Board meetings occur once a term and feature a lively exchange of ideas and suggestions. This democratic approach to judicial education is deliberate and is seen as a way to model the system change necessary to move the Judiciary forward.
In each of our ventures, the JEITT operates with the following in mind:
To promote excellence in the administration of justice in the Republic of Trinidad and Tobago through continuous training and development of Judges, judicial officers, and non-judicial staff attached to the Judiciary.
Transformation through Education.
Programmes were selected after some analysis of needs, but often with what was readily available and easily accessible in mind. In lieu of dedicated staff assigned to the JEITT, members from the Library, and Information and Protocol units helped in the facilitation of judicial education events.
The annual Continuing Education Seminars (CES) held by the JEITT are residential weekend seminars held for all judicial officers.
The CES’ are done in groupings: Judges & Masters; Magistrates; Registrars; Family Court; Court Administrative Unit.
All levels of judges and judicial officers are canvassed throughout the year about possible topics for inclusion at the CES.
Judges and judicial officers on the Board of JEITT have the responsibility to act as liaisons between the JEITT and their colleagues. They are also responsible for organising termly half-day training sessions for their particular group. These groups include: Court of Appeal; Criminal Bench; Civil Bench; Family Court; Registrars; Magistrates; Court Administrative Unit.
The JEITT, in collaboration with the Hugh Wooding Law School at the University of the West Indies, has provided a course of paralegal training to all Judiciary and Public Service staff as a three-level offering: Orientation followed by Basic; Intermediate; and Advanced.

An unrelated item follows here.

| Compound | System | Theory | Remark | Oxygen K-edge photoabsorption cross section at peak 1 of 2 [Mb] | Cross section at the 2nd of 2 maxima in the O K-edge NEXAFS [Mb] |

This programme is facilitated in large part by judicial officers of the Judiciary.
On completion, candidates are awarded certificates. Promotion within the ranks of the court administration is contingent on possession of these certificates.
Since 2011, the JEITT has hosted the annual Distinguished Jurist Lecture and Panel Discussion for the general public.
These lectures are an opportunity to engage the general public in discussion on relevant, and at times controversial, topics which are usually reserved to the legal profession and yet have an enormous impact on the daily lives of ordinary citizens.
The JEITT makes an effort to ensure that the panels are multidisciplinary. Members have included journalists, religious ministers and lecturers in anthropology, sociology and criminology. These Distinguished Jurist Lectures are broadcast on national television and radio and published in the primary daily newspapers.
Publications of the JEITT cover issues pertinent to, and produced in, Trinidad and Tobago. Some of these include:
To better facilitate access to justice, all not-for-sale JEITT publications are available as e-books on the Judiciary’s website, available for free download by the general public at www.ttlawcourts.org/jeibooks.
Research is an important aspect of the JEITT’s education programmes and publications. We continuously conduct topic-based research for training sessions and lectures, gathering empirical evidence for needs-assessment. This serves as the foundation for training and education. In addition to this, our research team actively compiles information throughout the year pertaining to the creation of judicial publications.